Try it:
Do these statements agree with the text about the Diablo Canyon closure plan? For each one, reply yes or no and quote the exact words that decide it. (a) Ten U.S. nuclear reactors have been shut down or had their closures announced since 2010. (b) The replacement resources in the plan are also cheaper. (c) NRDC is among the signers of the Joint Proposal.

Supplied text:
Diablo Canyon Nuclear Closure Plan: An Important Model

Diablo Canyon Power Plant Control Room
Diablo Canyon Power Plant Control Room
Credit: PG&E

Fourteen U.S. nuclear reactors have now been shut down or their owners have announced their closures since 2010, either because they were uneconomic in today’s electricity markets or had operational or environmental problems. The Joint Proposal announced yesterday for the two reactors at California’s Diablo Canyon Power Plant is historic, because it is the first time any utility owner has committed to a plan to replace retiring nuclear generation with 100 percent, zero-emissions, clean electricity-generating resources that are also lower cost. This shows that with careful planning, there is no need to substitute polluting fossil fuels for retiring nuclear generation –-an important model for the rest of the world.

The Diablo Joint Proposal signed by Pacific Gas & Electric (PG&E), Friends of the Earth, NRDC, labor and other environmental groups is further proof that our energy system is changing, and renewable energy and other resources can fill the gaps left from shuttering nuclear plants.

Supplied material:
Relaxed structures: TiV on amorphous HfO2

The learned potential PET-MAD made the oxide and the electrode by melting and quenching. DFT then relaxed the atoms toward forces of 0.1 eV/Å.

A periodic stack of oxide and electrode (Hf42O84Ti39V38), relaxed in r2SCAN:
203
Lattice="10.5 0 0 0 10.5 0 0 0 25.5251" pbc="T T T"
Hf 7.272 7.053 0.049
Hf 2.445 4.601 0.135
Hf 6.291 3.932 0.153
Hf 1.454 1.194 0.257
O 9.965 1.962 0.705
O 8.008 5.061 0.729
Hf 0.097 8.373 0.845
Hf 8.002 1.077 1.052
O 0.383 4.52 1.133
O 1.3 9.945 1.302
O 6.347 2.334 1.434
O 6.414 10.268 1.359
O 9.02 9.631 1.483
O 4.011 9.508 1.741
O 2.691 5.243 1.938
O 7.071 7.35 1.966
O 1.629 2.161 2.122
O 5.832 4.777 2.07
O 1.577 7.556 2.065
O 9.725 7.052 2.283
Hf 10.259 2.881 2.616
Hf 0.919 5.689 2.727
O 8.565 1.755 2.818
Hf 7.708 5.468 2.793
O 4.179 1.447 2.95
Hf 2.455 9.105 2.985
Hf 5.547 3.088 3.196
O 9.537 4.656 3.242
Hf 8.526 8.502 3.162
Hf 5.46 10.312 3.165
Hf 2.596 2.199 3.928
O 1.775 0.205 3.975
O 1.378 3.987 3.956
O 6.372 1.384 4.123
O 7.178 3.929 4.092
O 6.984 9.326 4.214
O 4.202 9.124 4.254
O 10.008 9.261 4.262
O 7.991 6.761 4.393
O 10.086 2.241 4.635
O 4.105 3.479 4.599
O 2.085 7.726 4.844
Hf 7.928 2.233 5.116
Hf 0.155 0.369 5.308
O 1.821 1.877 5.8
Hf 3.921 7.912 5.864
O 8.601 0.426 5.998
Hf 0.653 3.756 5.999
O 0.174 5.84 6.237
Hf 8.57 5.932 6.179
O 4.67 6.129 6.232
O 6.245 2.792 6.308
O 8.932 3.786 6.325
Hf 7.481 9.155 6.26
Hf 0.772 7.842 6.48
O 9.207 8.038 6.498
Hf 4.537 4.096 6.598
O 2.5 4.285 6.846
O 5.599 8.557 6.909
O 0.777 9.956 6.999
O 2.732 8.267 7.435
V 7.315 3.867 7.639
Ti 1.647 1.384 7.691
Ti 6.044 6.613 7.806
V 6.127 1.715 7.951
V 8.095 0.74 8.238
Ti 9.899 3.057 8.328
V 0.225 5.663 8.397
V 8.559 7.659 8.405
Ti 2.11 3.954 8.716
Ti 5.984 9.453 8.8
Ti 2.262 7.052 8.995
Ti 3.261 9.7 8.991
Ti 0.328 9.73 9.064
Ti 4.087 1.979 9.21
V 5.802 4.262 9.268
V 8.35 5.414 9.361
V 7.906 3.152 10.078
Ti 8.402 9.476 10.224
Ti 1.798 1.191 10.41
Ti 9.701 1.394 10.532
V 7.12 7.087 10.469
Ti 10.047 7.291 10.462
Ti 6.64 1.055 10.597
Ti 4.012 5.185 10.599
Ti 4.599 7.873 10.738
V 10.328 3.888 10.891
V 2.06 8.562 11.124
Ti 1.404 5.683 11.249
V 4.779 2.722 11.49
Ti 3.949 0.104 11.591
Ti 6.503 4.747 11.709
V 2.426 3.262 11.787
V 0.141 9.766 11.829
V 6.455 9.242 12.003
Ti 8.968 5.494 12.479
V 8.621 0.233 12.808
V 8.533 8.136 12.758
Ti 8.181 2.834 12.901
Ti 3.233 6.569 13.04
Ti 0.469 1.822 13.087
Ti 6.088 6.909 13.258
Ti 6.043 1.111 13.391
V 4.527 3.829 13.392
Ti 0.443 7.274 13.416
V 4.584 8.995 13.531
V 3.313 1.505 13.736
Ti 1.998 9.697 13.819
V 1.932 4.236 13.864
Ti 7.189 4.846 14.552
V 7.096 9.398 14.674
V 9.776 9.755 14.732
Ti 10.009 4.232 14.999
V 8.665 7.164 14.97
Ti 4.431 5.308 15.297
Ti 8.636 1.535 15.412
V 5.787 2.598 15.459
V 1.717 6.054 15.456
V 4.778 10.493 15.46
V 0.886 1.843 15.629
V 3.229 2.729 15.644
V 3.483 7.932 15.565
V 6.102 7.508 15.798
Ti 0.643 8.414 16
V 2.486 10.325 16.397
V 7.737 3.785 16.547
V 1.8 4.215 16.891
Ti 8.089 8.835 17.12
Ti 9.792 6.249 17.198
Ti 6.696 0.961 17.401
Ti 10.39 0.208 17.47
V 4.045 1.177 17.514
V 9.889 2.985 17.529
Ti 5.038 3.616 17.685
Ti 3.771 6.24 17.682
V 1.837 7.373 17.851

Reply:
(a) No: "Fourteen U.S. nuclear reactors have now been shut down or their owners have announced their closures since 2010"
(b) Yes: "clean electricity-generating resources that are also lower cost"
(c) Yes: "signed by Pacific Gas & Electric (PG&E), Friends of the Earth, NRDC, labor and other environmental groups"